Source extract:
Monday, June 13, 2005
It's what they leave out that counts
Posted by:
Hammer / 10:28 AM
Time has obtained a log detailing the treatment of Mohammed al Qahtani, Detainee 063 at Gauntanamo Bay. Captain Ed
says it's no big deal:
- Standing for prolonged periods (perhaps best referred to as the Disneyland treatment)
- Shaving of facial hair
- Solitary confinement
- Pouring water on his head
- Poking a finger into his chest
- Removal of some clothing
- Puppet shows -- no, I'm not kidding
- Being in the same room as attractive women
Worst of all, the one method on which Human Rights Watch could nail the US military, is the playing of music by Christina Aguilera as a punishment for non-cooperation. Other than Michael Bolton, which I believe would be an explicit Geneva Convention violation, it's hard to imagine a crueler torture.

Aim of the exercise:
Using the blog post about the treatment log of Detainee 063, answer these questions:
1. On what date was the post published?
2. Who obtained the log?
3. Which singer's music was played as a punishment for non-cooperation?

Supplied information:
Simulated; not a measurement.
{"formula": "Ba6Se3I2", "space_group": "C2/m", "property": "Bader charges", "method": {"name": "r²SCAN+rVV10, with Bader's analysis of the density", "program": "our DFT code", "known_error": "In our tests on over 100 crystals, our DFT code's and VASP's mean charges of an element differed by 0.01 e in the median, and by about 0.3 e at most, in perchlorates, where our DFT code's match a calculation with all the electrons."}, "notes": ["A Bader charge is not an oxidation state: in a salt it's usually smaller, and in an alloy it also counts how the atoms share the space.", "Our own script averages the atoms' charges, and gives any maximum of the density on a bond between two like atoms of a non-metal or metalloid to those atoms.", "Electrons between the atoms, as in an electride, count as an atom's unless the density has a maximum there.", "The values leave out spin–orbit coupling."], "structure": {"cell": {"a": 8.223, "b": 14.21, "c": 8.294, "beta": 109.34}, "sites": [["Ba", "4i", 0.2703, 0, 0.7756], ["Ba", "8j", 0.2487, 0.1608, 0.2275], ["Se", "2a", 0, 0, 0], ["Se", "4g", 0, 0.3279, 0], ["I", "4h", 0, 0.1657, 0.5]], "relaxed_in": "r²SCAN+rVV10", "starting_structure": "a calculated one from the Alexandria database"}, "values": {"mean_charges_e": {"Ba": 1.2, "Se": -1.55, "I": -0.97}, "mean_basin_volumes_Å3": {"Ba": 34.2, "Se": 43.4, "I": 51.7}, "electrons_outside_the_atoms_per_formula_unit": 0.6}, "ground_state": {"method": "r²SCAN+rVV10", "program": "our DFT code", "energy_above_hull_meV_per_atom": 37, "magnetic_order": "none"}, "notes_on_the_results": {"notes": ["The density has maxima away from the nuclei, whose 0.60 electrons per formula unit belong to no atom.", "The basins leave out 4% of the cell, where the density is under 0.001 electrons per bohr³ or belongs to no atom."]}, "run_times": {"this_property": ["Our DFT code, r²SCAN+rVV10 single point with Bader charges (11 atoms, 6×6×6 k-mesh): 26 s on 16 vCPUs (Intel Xeon)."]}}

Response to this exercise:
1. Monday, June 13, 2005
2. Time
3. Christina Aguilera